Introduction

What is Bunch?

Bunch is tool for grouping, managing and running tests written as Lettuce features.

Motivation

The main reason for Bunch was the motivation to write more flexible and powerful tests with Lettuce. The key points to improve were:

  • Avoid hardcoded values in test scenarios. Lettuce offers the only way for data-driven scenarios. It does it via scenario outlines. That means that all data is stored in script itself. External data sources may be only supported by your own test code. Bunch fills that gap introducing Jinja2 templates and YAML configuration files. Feature templates stay readable but gain flexibility. Every test execution produces regular Lettuce scenarios thus saving BDD style. Scenarios remain comprehensible for end-user.
  • Write test fixtures explicitly. It should be possible to write setup and teardown BDD stories. It is also important to have behavior specifications for installation procedures.
  • Share and re-use test fixtures, specify that test depends on specific fixtures Tests should be self-suffucient and should not rely on the state created by other tests. However It is often a huge overhead when each test performs its own setup which may always the same. Bunch provides the concept of “dependencies” between tests and test fixtures.
  • Tests are environment agnostic but test fixtures are environment dependent Bunch enables writing environment agnostic tests by moving all environment specific action into test fixtures.

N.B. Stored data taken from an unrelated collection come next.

Relaxed structures: CaF2

In CaF2, every Ca atom was replaced by Mg, Cd or Hg. Each began in the structure of CaF2, and the atoms and the lattice relaxed within its symmetry.

CaF2 (Pnma), relaxed in r2SCAN (VASP):
{"group": "Pnma", "cell": {"a": 5.937, "b": 3.564, "c": 6.996}, "sites": [["Ca", "4c", 0.2491, 0.25, 0.8878], ["F", "4c", 0.0218, 0.75, 0.6652], ["F", "4c", 0.1428, 0.75, 0.0734]]}

MgF2 (Cmce), relaxed in r2SCAN (VASP):
{"group": "Cmce", "cell": {"a": 3.074, "b": 5.279, "c": 8.763}, "sites": [["F", "8f", 0, 0.1662, 0.6055], ["Mg", "4a", 0, 0, 0]]}

MgF2 (Cmce), relaxed in PBEsol (VASP):
{"group": "Cmce", "cell": {"a": 3.084, "b": 5.314, "c": 9.133}, "sites": [["F", "8f", 0, 0.1664, 0.3982], ["Mg", "4a", 0, 0, 0]]}

CdF2 (Pnma), relaxed in r2SCAN (VASP):
{"group": "Pnma", "cell": {"a": 5.85, "b": 3.561, "c": 6.951}, "sites": [["Cd", "4c", 0.2463, 0.75, 0.3902], ["F", "4c", 0.0172, 0.75, 0.6637], ["F", "4c", 0.1415, 0.75, 0.0773]]}

CdF2 (Pnma), relaxed in PBEsol (VASP):
{"group": "Pnma", "cell": {"a": 5.82, "b": 3.574, "c": 6.966}, "sites": [["Cd", "4c", 0.2448, 0.75, 0.3934], ["F", "4c", 0.0132, 0.75, 0.6618], ["F", "4c", 0.1401, 0.75, 0.0803]]}

HgF2 (Pnma), relaxed in r2SCAN (VASP):
{"group": "Pnma", "cell": {"a": 6.002, "b": 3.658, "c": 7.134}, "sites": [["F", "4c", 0.0213, 0.75, 0.6667], ["F", "4c", 0.1418, 0.75, 0.0759], ["Hg", "4c", 0.2434, 0.75, 0.3873]]}

HgF2 (Pnma), relaxed in PBEsol (VASP):
{"group": "Pnma", "cell": {"a": 5.952, "b": 3.669, "c": 7.16}, "sites": [["F", "4c", 0.0158, 0.75, 0.6638], ["F", "4c", 0.1395, 0.75, 0.0801], ["Hg", "4c", 0.2425, 0.75, 0.3913]]}

HgF2 (Pnma), relaxed in LDA (SIESTA):
{"group": "Pnma", "cell": {"a": 5.836, "b": 3.59, "c": 6.996}, "sites": [["F", "4c", 0.0262, 0.75, 0.674], ["F", "4c", 0.1449, 0.75, 0.0722], ["Hg", "4c", 0.2421, 0.75, 0.3857]]}

CdF2 (Pnma), held on the lattice of CaF2, relaxed in r2SCAN (VASP):
{"group": "Pnma", "cell": {"a": 5.937, "b": 3.564, "c": 6.995}, "sites": [["Cd", "4c", 0.2462, 0.75, 0.3916], ["F", "4c", 0.0149, 0.75, 0.6613], ["F", "4c", 0.1401, 0.75, 0.0787]]}

CdF2 (Pnma), held on the lattice of CaF2, relaxed in PBEsol (VASP):
{"group": "Pnma", "cell": {"a": 5.909, "b": 3.564, "c": 6.962}, "sites": [["Cd", "4c", 0.2451, 0.75, 0.3934], ["F", "4c", 0.0131, 0.75, 0.6606], ["F", "4c", 0.1391, 0.75, 0.0802]]}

Thus test fixtures may have multiple versions aimed for different environments.

Benefits

  • Bunch offers explicit separation of test fixtures from test scenarios by dividing it into setup, teardown and test scripts.
  • Bunch encourages writing clean, self-sufficient and multi-environment tests, which can be executed in parallel.
  • Bunch provides more flexibility for test parameterization - test scenarios are treated as templates, which get parameterized upon execution.